Every Alsace house has its own style – the Ginglingers produce dry, fresh, full-bodied and delicate wines, all true to their terroirs. They own 12 hectares of vines on limestone bedrock mixed with marl and sandstone, including in two Grand Cru vineyards, namely Eichberg and Pfersigberg.

They are currently in the process of converting to certified organic practices, ploughing rather than using herbicides, natural rather than chemical fertilizers, and environmentally safe plant protection.

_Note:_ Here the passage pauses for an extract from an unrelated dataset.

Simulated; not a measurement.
{"material": "amorphous SiO₂/largely crystalline HfO₂ with an oxide layer of 50% Ac and 50% Hg", "family": "dipole layers between amorphous silica and largely crystalline hafnia", "design": {"dopant": "Hg", "codopant": "Ac", "share": 50}, "added_cations_1e14_per_cm2": {"Ac": 3.63, "Hg": 3.63}, "method": "Learned potentials made this structure. NEP89 quenched the two films, and PET-MAD relaxed them, and then, with every mass set to 25 u, melted the middle of the stack at 5000 K, held it at 3200 K for 4.5 ps, cooled it to 1400 K in 9 ps and then to 100 K, and relaxed it. r²SCAN at 500 eV (PAW, Γ point, dipole correction) then relaxed it for up to 12 steps, towards 0.12 eV/Å. Atoms tagged 0 stayed where the potentials put them, and those tagged 2 moved as one body. The undoped stacks' and crystalline oxides' values were calculated beforehand in the DFT code, with the same PAW files. A threshold shift is the vacuum step of a blank, which is the same stack with a layer of HfO₂, less this stack's.", "check_against_measurements": "This method missed its check: for six elements, differences between mean shifts were 0.32 V off, where 0.25 was allowed and predicting no change gives 0.44. That supports a large change's direction, and not its size. The other quantities are unchecked. No measured shift was compared for Ac. No measured shift was compared for Hg.", "limits": "There is no silicon channel, gate metal or fixed charge, and the layer was put at the interface by hand. The potentials have no explicit long-range electrostatics. PET-MAD's energies favour large dipoles more than r²SCAN's do, so it probably exaggerates differences between layers. The slab's free faces can set its gap. The melt's height is fixed by an assumed volume for each oxide, which the added thickness mostly repeats.", "note": "This is one small glass. Its step scatters from glass to glass by 0.6 to 1.2 V, depending on the layer, so only the mean of many is a prediction. A state's shares are as the DFT code divides it among the atoms, and another division would give other shares.", "zero_of_the_shifts": "The blank only adds HfO₂ to HfO₂, which should shift nothing, yet its vacuum step lies 0.26 ± 0.05 V from that of the stack with no layer, for an unknown cause. So the zero of these shifts is unsure by about that much, and those from the blank were mostly more negative than the measured ones.", "r2SCAN": {"vacuum_step_hafnia_less_silica_eV": -1.133, "slab_gap_eV": 1.453, "highest_filled_state_shares": {"Si": 0.03, "O": 0.82, "Hf": 0.01, "Hg": 0.14, "Ac": 0.01}, "lowest_empty_state_shares": {"Si": 0.01, "O": 0.45, "Hf": 0.03, "Hg": 0.51, "Ac": 0.0}, "threshold_shift_V": -0.394, "largest_force_left_eV_per_angstrom": 0.487, "dopants": {"Ac": {"effective_coordination_number": 6.33, "oxygen_bond_angstrom": 2.55, "share_of_its_oxygens_on_Si": 0.48, "share_of_its_oxygens_on_Hf": 0.57}, "Hg": {"effective_coordination_number": 2.92, "oxygen_bond_angstrom": 2.152, "share_of_its_oxygens_on_Si": 0.38, "share_of_its_oxygens_on_Hf": 0.69}}, "Si_O_Si_bridges": 41, "oxygens_on_one_Si": 14, "O_O_bonds": 0}, "structure_from_the_learned_potentials": {"cell_angstrom": [10.5, 10.5, 29.0], "elements": "Si O O O O O O O O O Si O Si O O Si Si Si O O O O Si O O O O O Si O O Si O O O Si Si O O O O O O O O Si O Si O O Si Si Si O Si Si Si Si O O Si O O Si O O O Si O O Si O O O Hf Hf Hf O O Hf Hf O O O O Hf O O O Hf O O Hf O O O Hf O O Hf Hf Hf O Hf O O O O Hf O Hf O O O Hf Hf O O O O Hf O Hf O Hf O O O O Hf O O O O O O O Hf O O O O Hf Hf O O Hg Ac Ac O O O Ac Hg O O O Ac Hg Hg O O", "tags": "101111111000101100001001001001001111110001001000101111111000110011000111211211111111222211121212121221211221222221112122212122121222112111211222111111111111111111", "positions_angstrom": [[9.895, 9.524, 14.866], [1.604, 3.578, 8.458], [8.892, 1.676, 9.49], [0.624, 5.508, 10.241], [0.115, 2.385, 16.45], [8.481, 9.605, 9.644], [7.327, 0.636, 12.233], [5.242, 4.307, 10.171], [5.326, 10.248, 10.633], [5.848, 6.997, 8.82], [1.526, 3.075, 6.925], [8.261, 9.441, 5.193], [8.694, 1.153, 12.938], [1.726, 1.472, 6.859], [1.751, 7.175, 11.829], [0.342, 6.363, 11.66], [8.939, 3.014, 5.84], [4.393, 4.19, 6.867], [9.164, 0.213, 7.316], [5.529, 4.785, 5.808], [4.016, 1.774, 9.653], [5.599, 0.946, 6.022], [9.341, 0.075, 5.699], [3.735, 8.001, 13.07], [7.541, 5.536, 7.378], [2.897, 3.779, 6.261], [4.375, 2.497, 12.134], [0.413, 10.182, 5.437], [8.28, 0.438, 8.637], [0.366, 8.588, 9.745], [4.138, 5.215, 8.099], [7.196, 8.347, 5.826], [0.088, 5.371, 12.872], [6.7, 8.572, 12.01], [0.782, 0.685, 9.626], [10.195, 1.568, 10.434], [1.363, 9.73, 9.251], [8.671, 8.491, 15.16], [1.435, 9.415, 7.677], [3.192, 10.084, 5.789], [8.231, 4.339, 5.136], [9.92, 0.838, 11.849], [5.116, 2.912, 7.562], [6.744, 0.899, 8.352], [8.554, 6.974, 9.402], [7.1, 5.345, 5.818], [7.702, 2.66, 6.863], [7.386, 6.855, 8.322], [2.842, 9.826, 9.977], [7.171, 6.848, 5.138], [1.295, 4.06, 9.978], [4.829, 5.775, 9.487], [4.184, 3.098, 10.679], [8.62, 2.692, 13.305], [4.238, 0.166, 9.537], [9.307, 8.235, 10.108], [6.098, 10.089, 12.065], [1.708, 10.411, 6.421], [7.702, 8.119, 7.355], [9.097, 1.572, 5.048], [2.57, 4.065, 16.935], [3.51, 5.468, 13.153], [4.488, 10.1, 8.018], [6.295, 1.896, 7.16], [9.633, 7.487, 11.53], [0.294, 3.019, 10.715], [5.653, 8.899, 5.843], [4.717, 10.113, 6.409], [10.487, 3.394, 6.35], [2.748, 3.929, 10.665], [3.288, 6.717, 12.157], [4.025, 6.572, 10.66], [4.792, 5.91, 23.952], [6.495, 4.338, 18.218], [5.418, 9.345, 18.412], [6.231, 9.413, 22.425], [10.385, 2.354, 18.576], [0.14, 9.937, 16.283], [2.747, 10.129, 15.187], [7.797, 0.71, 19.831], [2.586, 7.693, 19.743], [9.186, 3.897, 18.214], [6.489, 0.508, 18.327], [6.484, 5.924, 20.331], [2.351, 5.912, 23.901], [0.981, 2.412, 22.42], [10.043, 9.412, 23.952], [5.116, 0.663, 22.134], [5.957, 6.809, 15.524], [1.617, 1.111, 15.997], [9.292, 0.671, 18.33], [10.365, 7.662, 22.137], [7.791, 7.258, 16.363], [5.117, 7.661, 22.139], [9.12, 7.957, 17.916], [10.367, 4.163, 22.136], [10.47, 9.498, 18.466], [2.351, 2.412, 23.893], [9.038, 2.376, 20.149], [8.897, 4.16, 23.529], [6.234, 2.412, 22.43], [7.852, 4.061, 19.797], [10.043, 5.911, 23.952], [7.98, 7.672, 19.853], [1.554, 1.895, 14.037], [5.116, 4.161, 22.138], [2.392, 0.66, 21.938], [6.637, 7.503, 18.207], [0.982, 5.913, 22.426], [2.351, 9.416, 23.899], [3.644, 4.159, 23.526], [7.602, 2.414, 23.908], [7.644, 4.157, 21.945], [5.038, 10.339, 13.285], [5.25, 5.888, 18.731], [2.737, 4.138, 19.897], [7.644, 0.667, 21.945], [3.733, 2.427, 19.723], [7.643, 7.662, 21.944], [4.792, 9.411, 23.949], [3.645, 0.66, 23.524], [1.201, 2.412, 20.308], [6.231, 5.91, 22.428], [5.058, 9.37, 16.496], [3.646, 7.66, 23.527], [7.601, 9.415, 23.899], [6.509, 9.284, 20.291], [2.394, 4.163, 21.939], [9.078, 9.365, 20.031], [8.896, 7.661, 23.528], [10.045, 2.41, 23.949], [10.365, 0.661, 22.134], [3.855, 5.84, 20.175], [6.586, 2.421, 20.355], [4.792, 2.409, 23.952], [1.264, 9.419, 20.243], [1.423, 7.963, 18.105], [2.638, 0.806, 19.871], [7.602, 5.913, 23.901], [9.105, 0.332, 14.27], [8.952, 5.93, 19.849], [2.394, 7.661, 21.943], [0.981, 9.412, 22.424], [8.897, 0.661, 23.528], [3.778, 4.68, 17.849], [0.545, 9.073, 13.852], [5.484, 1.06, 14.995], [0.012, 5.88, 17.951], [2.372, 10.146, 12.846], [1.493, 0.718, 18.179], [3.773, 9.671, 19.551], [8.886, 5.721, 16.032], [3.464, 7.874, 15.726], [2.754, 3.543, 13.438], [4.053, 7.503, 18.235], [1.357, 5.977, 20.167], [1.522, 3.828, 18.238], [10.027, 3.944, 14.611], [6.286, 7.576, 13.676], [6.073, 2.708, 16.881], [2.971, 2.631, 16.328], [1.833, 5.16, 16.017]]}, "structure_after_r2SCAN": {"cell_angstrom": [10.5, 10.5, 29.0], "elements": "Si O O O O O O O O O Si O Si O O Si Si Si O O O O Si O O O O O Si O O Si O O O Si Si O O O O O O O O Si O Si O O Si Si Si O Si Si Si Si O O Si O O Si O O O Si O O Si O O O Hf Hf Hf O O Hf Hf O O O O Hf O O O Hf O O Hf O O O Hf O O Hf Hf Hf O Hf O O O O Hf O Hf O O O Hf Hf O O O O Hf O Hf O Hf O O O O Hf O O O O O O O Hf O O O O Hf Hf O O Hg Ac Ac O O O Ac Hg O O O Ac Hg Hg O O", "tags": "101111111000101100001001001001001111110001001000101111111000110011000111211211111111222211121212121221211221222221112122212122121222112111211222111111111111111111", "positions_angstrom": [[10.196, 9.649, 14.618], [1.604, 3.578, 8.458], [8.901, 1.694, 9.456], [0.674, 5.571, 10.203], [0.55, 2.44, 16.341], [8.475, 9.614, 9.638], [7.446, 0.718, 11.946], [5.227, 4.28, 10.179], [5.215, 10.271, 10.696], [5.848, 6.997, 8.82], [1.526, 3.075, 6.925], [8.261, 9.441, 5.193], [8.7, 1.19, 12.86], [1.726, 1.472, 6.859], [1.818, 7.209, 11.822], [0.419, 6.395, 11.641], [8.939, 3.014, 5.84], [4.393, 4.19, 6.867], [9.164, 0.213, 7.316], [5.529, 4.785, 5.808], [3.96, 1.772, 9.592], [5.599, 0.946, 6.022], [9.341, 0.075, 5.699], [3.932, 8.159, 12.878], [7.541, 5.536, 7.378], [2.897, 3.779, 6.261], [4.255, 2.364, 12.078], [0.413, 10.182, 5.437], [8.28, 0.438, 8.637], [0.333, 8.584, 9.724], [4.138, 5.215, 8.099], [7.196, 8.347, 5.826], [0.219, 5.372, 12.843], [6.947, 8.633, 11.761], [0.789, 0.703, 9.615], [10.206, 1.619, 10.394], [1.329, 9.73, 9.247], [9.219, 8.366, 14.863], [1.435, 9.415, 7.677], [3.192, 10.084, 5.789], [8.231, 4.339, 5.136], [9.978, 0.98, 11.848], [5.116, 2.912, 7.562], [6.744, 0.899, 8.352], [8.527, 6.974, 9.432], [7.1, 5.345, 5.818], [7.702, 2.66, 6.863], [7.386, 6.855, 8.322], [2.825, 9.819, 9.943], [7.171, 6.848, 5.138], [1.306, 4.107, 9.956], [4.85, 5.755, 9.468], [4.155, 3.07, 10.65], [8.509, 2.679, 13.359], [4.208, 0.167, 9.502], [9.284, 8.239, 10.134], [6.278, 10.115, 11.949], [1.708, 10.411, 6.421], [7.702, 8.119, 7.355], [9.097, 1.572, 5.048], [3.152, 3.984, 16.786], [3.668, 5.712, 13.222], [4.488, 10.1, 8.018], [6.295, 1.896, 7.16], [9.668, 7.486, 11.552], [0.279, 3.083, 10.657], [5.653, 8.899, 5.843], [4.717, 10.113, 6.409], [10.487, 3.394, 6.35], [2.748, 3.949, 10.67], [3.376, 6.853, 12.087], [4.041, 6.575, 10.604], [5.323, 5.875, 23.766], [7.007, 4.308, 18.116], [5.87, 9.177, 18.3], [6.761, 9.378, 22.239], [10.874, 2.34, 18.423], [0.433, 10.018, 16.074], [3.258, 10.174, 15.146], [8.33, 0.697, 19.674], [3.045, 7.658, 19.541], [9.713, 3.905, 18.09], [6.88, 0.477, 18.126], [7.031, 5.933, 20.153], [2.881, 5.877, 23.714], [1.511, 2.378, 22.234], [10.573, 9.377, 23.766], [5.647, 0.628, 21.948], [6.4, 6.81, 15.252], [1.905, 1.072, 15.783], [9.731, 0.678, 18.16], [10.896, 7.628, 21.951], [8.222, 7.297, 16.143], [5.648, 7.626, 21.952], [9.569, 7.966, 17.702], [10.897, 4.128, 21.95], [10.913, 9.478, 18.247], [2.881, 2.378, 23.707], [9.545, 2.348, 20.01], [9.427, 4.126, 23.343], [6.764, 2.377, 22.244], [8.411, 4.088, 19.637], [10.573, 5.877, 23.765], [8.508, 7.632, 19.668], [1.861, 2.008, 13.96], [5.647, 4.126, 21.951], [2.922, 0.625, 21.752], [7.113, 7.447, 18.024], [1.512, 5.878, 22.24], [2.881, 9.381, 23.712], [4.175, 4.125, 23.34], [8.132, 2.38, 23.722], [8.175, 4.123, 21.759], [5.413, 10.327, 13.312], [5.781, 5.848, 18.579], [3.227, 4.123, 19.719], [8.174, 0.632, 21.759], [4.212, 2.319, 19.409], [8.174, 7.627, 21.758], [5.322, 9.376, 23.763], [4.175, 0.625, 23.337], [1.743, 2.388, 20.122], [6.761, 5.876, 22.241], [5.691, 9.31, 16.328], [4.176, 7.626, 23.341], [8.132, 9.38, 23.712], [7.02, 9.272, 20.054], [2.925, 4.129, 21.753], [9.595, 9.349, 19.854], [9.426, 7.626, 23.342], [10.575, 2.376, 23.763], [10.896, 0.626, 21.948], [4.381, 5.784, 19.992], [7.064, 2.375, 20.117], [5.322, 2.374, 23.766], [1.769, 9.398, 20.054], [1.886, 7.967, 17.916], [3.044, 0.712, 19.679], [8.132, 5.878, 23.714], [9.09, 0.301, 14.175], [9.509, 5.937, 19.672], [2.924, 7.627, 21.757], [1.512, 9.377, 22.238], [9.427, 0.627, 23.342], [4.398, 4.485, 17.732], [0.927, 9.566, 13.604], [5.402, 0.676, 15.332], [0.528, 5.872, 17.696], [2.905, 10.504, 12.618], [1.911, 0.674, 17.98], [4.251, 9.622, 19.37], [9.219, 5.706, 15.936], [3.879, 7.674, 15.372], [2.913, 3.801, 13.457], [4.536, 7.457, 18.028], [1.892, 5.91, 19.933], [2.051, 3.798, 18.04], [10.09, 3.853, 14.507], [6.718, 7.573, 13.41], [5.992, 2.382, 17.924], [3.508, 2.514, 16.184], [2.572, 5.212, 15.921]]}, "run_times": ["melt and quench of 2 cells with the learned potential PET-MAD, 64 runs (162 atoms): 2,187 to 12,971 s each on 4 vCPUs (AMD EPYC, Intel Xeon).", "r²SCAN relaxation, 117 runs (162 atoms): 395 to 4,771 s each on 16 vCPUs (AMD EPYC, Intel Xeon).", "HSE06 single point (162 atoms): 1,364 s on 16 vCPUs (AMD EPYC)."]}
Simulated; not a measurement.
{"formula": "Cs3AcNp2O9", "space_group": "P-3m1", "property": "orbital make-up of the electronic states", "method": {"name": "r²SCAN+U (U = 1 eV on Np), with Löwdin's projections of the states", "program": "dft", "known_error": "We haven't tested it with a U on an f shell, and without a U another choice of orbitals often changes a share by 10 to 60% of itself, and typically moves a centre by 0.1 eV, or by 0.3 for an early metal's d and 0.7 for a metal's p."}, "notes": ["The DFT code projects the states on free atoms' orbitals, made orthogonal by Löwdin's method, and our own script averages over energy, so counts and shares are approximate.", "A shell's centre is the mean energy of the middle 80% of its filled states, over all its element's atoms, and its marks are the means around their 10% and 90% points. Its count includes its share of the bonds, so a formally empty shell has one too.", "What a shell has below the lowest energy that is counted, as in the 2s bands of N, O and F, is left out, so its count can be short.", "Energies are from the valence-band top, and states are counted down to −12 eV, or −17 for Cs 5p. A shell may have gaps between its marks, so its centre is a mean and needn't be a level. Weight in a distant band can pull a mark far out, and the centre too.", "The U lowers the filled states of the shell that it acts on and raises the empty ones, so these figures depend on its size.", "In reality the 5f states of Np are much changed by spin–orbit coupling and by correlation, which are left out, so their figures are only a rough guide.", "The shares of the highest filled and the lowest empty state are means over any states that are degenerate with them. Those within 0.3 eV can differ, since a flatter band nearby can outweigh that state.", "The rest of the states lies in shells that aren't named, such as most elements' outer s, or in no orbital, as between the atoms. Most metals' empty p shells aren't projected on, so their neighbours' counts and shares take in part of that weight.", "The empty d shell of Cs isn't projected on, so the other atoms' shares take in part of that weight.", "The d shells of Ac and Np are wide enough to take in part of the neighbours' states, so their weight in the filled states can be too high.", "The f shell of Ac is empty in the free atom, so its count is mixed in from other states, and its weight in the filled states depends much on the projection.", "These states are calculated without spin–orbit coupling, which would split Cs 5p.", "The remaining notes are on the crystal's structure and ground state.", "The ground state's moments on neptunium are the spins alone, without the orbital moments that spin–orbit coupling brings. The real moments on neptunium, and their order, may be quite different, or they may vanish.", "With spin–orbit coupling a gap in r²SCAN+U is usually too narrow, so it needn't be nearer the real one than the gap without.", "r²SCAN+U can choose the wrong magnetic order, or give one to a crystal that really has none."], "caution": "The crystal's structure or ground state is in some doubt; see the notes after the results.", "values": {"filled_shells": {"Cs 5p": {"electrons_per_atom": 5.9, "centre_eV": -6.42, "lower_mark_eV": -6.8, "upper_mark_eV": -4.6}, "Ac 6d": {"electrons_per_atom": 1.1, "centre_eV": -2.77, "lower_mark_eV": -6.6, "upper_mark_eV": -0.8}, "Ac 5f": {"electrons_per_atom": 0.5, "centre_eV": -2.14, "lower_mark_eV": -6.5, "upper_mark_eV": -0.5}, "Np 6d": {"electrons_per_atom": 1.7, "centre_eV": -2.85, "lower_mark_eV": -5.6, "upper_mark_eV": -1.9}, "Np 5f": {"electrons_per_atom": 3.5, "centre_eV": -1.35, "lower_mark_eV": -2.4, "upper_mark_eV": -0.4}, "O 2p": {"electrons_per_atom": 4.7, "centre_eV": -1.67, "lower_mark_eV": -3.2, "upper_mark_eV": -0.4}}, "shares_within_0.3_eV_of_the_valence_band_top_percent": {"O 2p": 83, "Np 5f": 6, "Ac 6d": 1, "the rest": 9}, "shares_within_0.3_eV_of_the_conduction_band_bottom_percent": {"Np 5f": 84, "O 2p": 10, "Np 6d": 2, "Ac 6d": 1, "the rest": 2}, "shares_of_the_highest_filled_state_percent": {"O 2p": 82, "Np 5f": 6, "the rest": 11}, "shares_of_the_lowest_empty_state_percent": {"Np 5f": 89, "O 2p": 4, "Np 6d": 3, "Ac 6d": 1, "the rest": 2}}, "structure": {"cell": {"a": 6.328, "c": 7.768}, "sites": [["Cs", "1a", 0, 0, 0], ["Cs", "2d", "1/3", "2/3", 0.336], ["Ac", "1b", 0, 0, 0.5], ["Np", "2d", "1/3", "2/3", 0.8452], ["O", "3e", 0.5, 0, 0], ["O", "6i", 0.1843, 0.8157, 0.6931]], "relaxed_in": "r²SCAN+U (U = 1 eV on Np)", "starting_structure": "a calculated one from the Alexandria database"}, "ground_state": {"method": "r²SCAN+U", "program": "dft", "energy_above_hull_meV_per_atom": 45, "magnetic_order": "antiferromagnetic"}, "notes_on_the_results": {"notes": ["The highest energy at which Cs 5p holds most of the states is −5.96 eV, and the next band begins 2.10 eV above that.", "The remaining notes are on the crystal's structure and ground state.", "The electrons with a U may settle in several states, and this is the lowest that a search found in this cell."]}, "run_times": {"this_property": ["r²SCAN+U single point with density of states (15 atoms, 100 k-points, 700-point k-mesh for the density of states, spin-polarised): 2.3 min on 16 vCPUs (Intel Xeon)."]}}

In the cellar, Michel makes all the wines, giving extra care is given to every step of the process in order to preserve the natural expression of the fruit and the character of the specific terroirs. This Pinot is a blend of two plots of marl and limestone in Finkenhasen and Hinterer Eich, the latter which is in Grand Cru Eichberg. The grapes are hand harvested and after fermentation the wine is aged in large oak casks for eight months.
Delicate and refined, showing great pinot typicity, it still has a solid structure. It goes with pies, charcuterie, lasagne, hot-pot, pizza, stews and cheeses such as Saint Nectaire and Gouda.


See you at 8pm, duly armed with bottles and glass!


#TWSTaste: Burgundy grapes, Alsace style [7th Nov 2019, 8pm]
Weekday Drinking Thread (11-15 November 2019)
#2

Hi everyone! We’re going to kick things off at 8 - hope you’re all raring to go! :smiley:

Let us know you’re here:

  • I’m here!
  • I’m reading, not participating

0 voters


#3

White out of the fridge coming up to temperature!


#4

Only for the PN though, presumably the second wine of the night ?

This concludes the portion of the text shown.